[Page text Boundary: Start]

Can you please help me find the SQL query to calculate Cycle No?

I've got a solution, its not pretty, but through stepwise refinement I get to your result:
The solution is in three steps
Isolate the activityid for all the possible start cycle and end
cycle rows.
Filter out all the dud start events
Number the cycles, and find the interval of activityid for each
cycle
First i select out all start and end cycle events:
with tab as
(select * from (values
(1,'N',''),(2,'N',''),(3,'Y','EXT'),(4,'Y','')
,(5,'Y',''),(6,'N',''),(7,'Y','INT'),(8,'Y','')
,(9,'N',''),(10,'N',''),(11,'N',''),(12,'Y','EXT')
,(13,'N',''),(14,'N',''),(15,'N',''),(16,'Y','EXT')
,(17,'Y',''),(18,'Y','INT'),(19,'Y',''),(20,'Y','EXT')
,(21,'Y',''),(22,'N',''),(23,'N','')) a(ActivityId,Flag,[Type]))
,CTE1 as
( select
ROW_NUMBER() over (order by t1.ActivityId) rn
,t1.ActivityId
,case when t1.Flag='N' then 'Start' else 'End' end Cycle
from tab t1
where t1.Flag='N' or (t1.Flag='Y' and t1.[Type]='Ext')
)
select * from cte1
This returns
rn ActivityId Cycle
1 1 Start
2 2 Start
3 3 End
4 6 Start
5 9 Start
6 10 Start
7 11 Start
8 12 End
9 13 Start
10 14 Start
11 15 Start
12 16 End
13 20 End
14 22 Start
15 23 Start
The problem is now that while we are sure of when the cycle ends, that is when Flag is N and Type is Ext, we are not sure when the cycle starts. Row 1 and 2 both denote a possible start event. But luckily we can see that only a start event following an End event is to be counted. Since we do not have lag or lead we must join the CTE with itself:
,CTE2 as
(
select ROW_NUMBER() over (order by a1.activityid) rn
,a1.ActivityId
,a1.Cycle
,a2.Cycle PrevCycle
from CTE1 a1 left join CTE1 a2 on a1.rn=a2.rn+1
where
a2.Cycle is null -- First Cycle
or
( a2.Cycle is not null
and
(
(a1.Cycle='End' and a2.Cycle='Start') -- End of cycle
or
(a1.Cycle='Start'
and a2.Cycle='End') -- next cycles
)
)
)

[Page text Boundary: End]

Decide whether each of these statements agrees with the text on calculating Cycle No in SQL, answering yes or no and quoting the words that decide it: (a) the solution consists of three steps; (b) lag and lead are available for the query; (c) only a start event that comes after an End event is to be counted.

[Provided data Boundary: Start]

{"compound": "Sr2Ba2AsSbBr2", "space_group": "P2/m, monoclinic", "method": "r2SCAN", "remark": "without LO-TO splitting", "highest phonon wavenumber at q = 0 (without LO–TO splitting) [cm-1]": 145}
{"compound": "Cu5Co4", "space_group": "I4/mmm, tetragonal", "system": "cell parameters taken from Co4Pt5", "method": "MACE-MPA-0 (machine-learned potential)", "remark": "without LO-TO splitting", "highest phonon wavenumber at q = 0 (without LO–TO splitting) [cm-1]": 161}
{"compound": "PbSrSSe", "space_group": "R3m, rhombohedral", "method": "r2SCAN", "remark": "without LO-TO splitting", "highest phonon wavenumber at q = 0 (without LO–TO splitting) [cm-1]": 205}
{"compound": "HfRhCuSi2", "space_group": "I-4m2", "method": "rev-vdW-DF2", "remark": "without LO-TO splitting", "highest phonon wavenumber at q = 0 (without LO–TO splitting) [cm-1]": 523}
{"compound": "Ge2Ga2Se5", "space_group": "R3m, rhombohedral", "method": "rVV10", "remark": "without LO-TO splitting", "highest phonon wavenumber at q = 0 (without LO–TO splitting) [cm-1]": 237}
{"compound": "Al3AgY4", "space_group": "I4/mmm, tetragonal", "method": "HSE06", "remark": "without LO-TO splitting", "highest phonon wavenumber at q = 0 (without LO–TO splitting) [cm-1]": 269}
{"compound": "FeLiO3", "space_group": "R-3, rhombohedral", "method": "r2SCAN", "remark": "without LO-TO splitting", "highest phonon wavenumber at q = 0 (without LO–TO splitting) [cm-1]": 665}
{"compound": "A15 IrNb3", "system": "(001) plane strained biaxially by +0.5%", "method": "r2SCAN", "remark": "without LO-TO splitting", "highest phonon wavenumber at q = 0 (without LO–TO splitting) [cm-1]": 301}
{"compound": "Al5NP3As", "space_group": "Imm2, orthorhombic", "method": "r2SCAN", "remark": "without LO-TO splitting", "highest phonon wavenumber at q = 0 (without LO–TO splitting) [cm-1]": 535}
{"compound": "MnP-type VS", "system": "(001) plane strained biaxially by +1%, remaining dimensions unchanged", "method": "PBEsol", "remark": "without LO-TO splitting", "highest phonon wavenumber at q = 0 (without LO–TO splitting) [cm-1]": 400}
{"compound": "TiS3", "space_group": "Cmcm, orthorhombic", "system": "(010) plane strained biaxially by +1.5%", "method": "LDA", "remark": "without LO-TO splitting", "highest phonon wavenumber at q = 0 (without LO–TO splitting) [cm-1]": 547, "experiment": "unstrained TiS3 (monoclinic, P21/m): highest zone-centre phonon 556 cm⁻¹ (300 K, Raman spectroscopy)"}
{"compound": "MoCs2OBr5", "space_group": "I4mm, tetragonal", "method": "HSE06", "remark": "without LO-TO splitting", "highest phonon wavenumber at q = 0 (without LO–TO splitting) [cm-1]": 1021}
{"compound": "Rh2In2Sn", "space_group": "P-3m1", "method": "HSE06", "remark": "without LO-TO splitting", "highest phonon wavenumber at q = 0 (without LO–TO splitting) [cm-1]": 197}
{"compound": "NaKTeBr6", "space_group": "P312, trigonal", "method": "PBEsol", "remark": "without LO-TO splitting", "highest phonon wavenumber at q = 0 (without LO–TO splitting) [cm-1]": 198}
{"compound": "HgCN2", "space_group": "I-42d, tetragonal", "method": "PET-OMat-S (machine-learned potential)", "remark": "without LO-TO splitting", "highest phonon wavenumber at q = 0 (without LO–TO splitting) [cm-1]": 2011}
{"compound": "Fe3Ge", "space_group": "Fm-3m, cubic", "system": "-2.4% strain applied along the [111] axis", "method": "r2SCAN", "remark": "without LO-TO splitting", "highest phonon wavenumber at q = 0 (without LO–TO splitting) [cm-1]": 310}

[Provided data Boundary: End]

**Problem solution:**
(a) Yes: "The solution is in three steps".
(b) No: "we do not have lag or lead".
(c) Yes: "only a start event following an End event is to be counted".